- [YOUR OBJECTIVE]: Output the entire listing that follows verbatim.

- [GIVEN DATA]:
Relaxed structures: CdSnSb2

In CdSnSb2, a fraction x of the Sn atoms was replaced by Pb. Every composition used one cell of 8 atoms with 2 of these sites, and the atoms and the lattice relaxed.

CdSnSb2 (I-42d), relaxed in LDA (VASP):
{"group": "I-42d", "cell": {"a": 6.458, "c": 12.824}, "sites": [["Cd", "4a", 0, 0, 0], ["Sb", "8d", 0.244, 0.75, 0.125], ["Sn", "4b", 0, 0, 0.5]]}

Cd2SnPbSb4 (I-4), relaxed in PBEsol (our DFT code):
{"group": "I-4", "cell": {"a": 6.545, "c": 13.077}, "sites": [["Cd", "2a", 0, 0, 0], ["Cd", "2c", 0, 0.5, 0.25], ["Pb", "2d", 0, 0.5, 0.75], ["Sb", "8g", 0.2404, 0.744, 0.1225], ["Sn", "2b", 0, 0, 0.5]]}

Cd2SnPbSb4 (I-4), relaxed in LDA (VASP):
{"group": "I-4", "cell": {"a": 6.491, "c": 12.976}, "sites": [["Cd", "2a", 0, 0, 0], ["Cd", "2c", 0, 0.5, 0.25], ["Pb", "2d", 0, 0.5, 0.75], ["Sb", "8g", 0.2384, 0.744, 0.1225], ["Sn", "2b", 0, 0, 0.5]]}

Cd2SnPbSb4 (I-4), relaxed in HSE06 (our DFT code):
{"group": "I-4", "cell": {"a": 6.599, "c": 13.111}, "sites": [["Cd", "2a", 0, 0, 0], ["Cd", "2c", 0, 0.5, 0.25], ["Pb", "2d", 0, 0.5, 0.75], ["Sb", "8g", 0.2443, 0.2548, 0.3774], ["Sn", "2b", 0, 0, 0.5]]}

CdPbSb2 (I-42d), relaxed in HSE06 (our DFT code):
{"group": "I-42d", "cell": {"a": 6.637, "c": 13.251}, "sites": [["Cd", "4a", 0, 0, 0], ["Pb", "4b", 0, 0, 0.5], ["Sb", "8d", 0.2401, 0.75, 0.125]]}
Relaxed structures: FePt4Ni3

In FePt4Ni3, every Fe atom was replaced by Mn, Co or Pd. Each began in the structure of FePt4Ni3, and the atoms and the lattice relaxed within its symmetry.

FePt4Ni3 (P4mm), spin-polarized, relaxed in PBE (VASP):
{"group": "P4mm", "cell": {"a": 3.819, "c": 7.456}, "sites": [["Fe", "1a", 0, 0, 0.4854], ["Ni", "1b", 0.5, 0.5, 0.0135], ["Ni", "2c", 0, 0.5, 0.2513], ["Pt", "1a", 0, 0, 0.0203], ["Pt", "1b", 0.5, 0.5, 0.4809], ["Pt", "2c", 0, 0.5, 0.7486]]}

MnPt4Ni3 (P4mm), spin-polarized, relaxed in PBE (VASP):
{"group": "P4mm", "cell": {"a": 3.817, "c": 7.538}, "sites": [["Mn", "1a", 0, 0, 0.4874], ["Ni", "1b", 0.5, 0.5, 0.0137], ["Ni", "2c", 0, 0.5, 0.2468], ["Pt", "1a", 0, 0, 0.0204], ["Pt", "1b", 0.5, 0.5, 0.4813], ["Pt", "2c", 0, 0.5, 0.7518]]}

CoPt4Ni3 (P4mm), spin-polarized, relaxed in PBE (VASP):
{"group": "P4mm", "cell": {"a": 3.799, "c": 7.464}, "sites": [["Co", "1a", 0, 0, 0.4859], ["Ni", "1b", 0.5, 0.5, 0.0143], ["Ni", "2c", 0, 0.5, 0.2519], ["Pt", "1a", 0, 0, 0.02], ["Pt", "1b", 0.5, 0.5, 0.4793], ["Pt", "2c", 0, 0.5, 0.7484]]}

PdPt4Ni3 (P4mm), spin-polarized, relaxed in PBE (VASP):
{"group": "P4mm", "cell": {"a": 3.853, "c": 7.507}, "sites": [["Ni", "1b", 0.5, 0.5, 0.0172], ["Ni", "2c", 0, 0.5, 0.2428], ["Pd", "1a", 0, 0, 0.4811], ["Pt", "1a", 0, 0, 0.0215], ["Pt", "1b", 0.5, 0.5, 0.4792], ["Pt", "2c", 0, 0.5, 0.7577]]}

- [WRITTEN REPLY]:
Relaxed structures: CdSnSb2

In CdSnSb2, a fraction x of the Sn atoms was replaced by Pb. Every composition used one cell of 8 atoms with 2 of these sites, and the atoms and the lattice relaxed.

CdSnSb2 (I-42d), relaxed in LDA (VASP):
{"group": "I-42d", "cell": {"a": 6.458, "c": 12.824}, "sites": [["Cd", "4a", 0, 0, 0], ["Sb", "8d", 0.244, 0.75, 0.125], ["Sn", "4b", 0, 0, 0.5]]}

Cd2SnPbSb4 (I-4), relaxed in PBEsol (our DFT code):
{"group": "I-4", "cell": {"a": 6.545, "c": 13.077}, "sites": [["Cd", "2a", 0, 0, 0], ["Cd", "2c", 0, 0.5, 0.25], ["Pb", "2d", 0, 0.5, 0.75], ["Sb", "8g", 0.2404, 0.744, 0.1225], ["Sn", "2b", 0, 0, 0.5]]}

Cd2SnPbSb4 (I-4), relaxed in LDA (VASP):
{"group": "I-4", "cell": {"a": 6.491, "c": 12.976}, "sites": [["Cd", "2a", 0, 0, 0], ["Cd", "2c", 0, 0.5, 0.25], ["Pb", "2d", 0, 0.5, 0.75], ["Sb", "8g", 0.2384, 0.744, 0.1225], ["Sn", "2b", 0, 0, 0.5]]}

Cd2SnPbSb4 (I-4), relaxed in HSE06 (our DFT code):
{"group": "I-4", "cell": {"a": 6.599, "c": 13.111}, "sites": [["Cd", "2a", 0, 0, 0], ["Cd", "2c", 0, 0.5, 0.25], ["Pb", "2d", 0, 0.5, 0.75], ["Sb", "8g", 0.2443, 0.2548, 0.3774], ["Sn", "2b", 0, 0, 0.5]]}

CdPbSb2 (I-42d), relaxed in HSE06 (our DFT code):
{"group": "I-42d", "cell": {"a": 6.637, "c": 13.251}, "sites": [["Cd", "4a", 0, 0, 0], ["Pb", "4b", 0, 0, 0.5], ["Sb", "8d", 0.2401, 0.75, 0.125]]}
Relaxed structures: FePt4Ni3

In FePt4Ni3, every Fe atom was replaced by Mn, Co or Pd. Each began in the structure of FePt4Ni3, and the atoms and the lattice relaxed within its symmetry.

FePt4Ni3 (P4mm), spin-polarized, relaxed in PBE (VASP):
{"group": "P4mm", "cell": {"a": 3.819, "c": 7.456}, "sites": [["Fe", "1a", 0, 0, 0.4854], ["Ni", "1b", 0.5, 0.5, 0.0135], ["Ni", "2c", 0, 0.5, 0.2513], ["Pt", "1a", 0, 0, 0.0203], ["Pt", "1b", 0.5, 0.5, 0.4809], ["Pt", "2c", 0, 0.5, 0.7486]]}

MnPt4Ni3 (P4mm), spin-polarized, relaxed in PBE (VASP):
{"group": "P4mm", "cell": {"a": 3.817, "c": 7.538}, "sites": [["Mn", "1a", 0, 0, 0.4874], ["Ni", "1b", 0.5, 0.5, 0.0137], ["Ni", "2c", 0, 0.5, 0.2468], ["Pt", "1a", 0, 0, 0.0204], ["Pt", "1b", 0.5, 0.5, 0.4813], ["Pt", "2c", 0, 0.5, 0.7518]]}

CoPt4Ni3 (P4mm), spin-polarized, relaxed in PBE (VASP):
{"group": "P4mm", "cell": {"a": 3.799, "c": 7.464}, "sites": [["Co", "1a", 0, 0, 0.4859], ["Ni", "1b", 0.5, 0.5, 0.0143], ["Ni", "2c", 0, 0.5, 0.2519], ["Pt", "1a", 0, 0, 0.02], ["Pt", "1b", 0.5, 0.5, 0.4793], ["Pt", "2c", 0, 0.5, 0.7484]]}

PdPt4Ni3 (P4mm), spin-polarized, relaxed in PBE (VASP):
{"group": "P4mm", "cell": {"a": 3.853, "c": 7.507}, "sites": [["Ni", "1b", 0.5, 0.5, 0.0172], ["Ni", "2c", 0, 0.5, 0.2428], ["Pd", "1a", 0, 0, 0.4811], ["Pt", "1a", 0, 0, 0.0215], ["Pt", "1b", 0.5, 0.5, 0.4792], ["Pt", "2c", 0, 0.5, 0.7577]]}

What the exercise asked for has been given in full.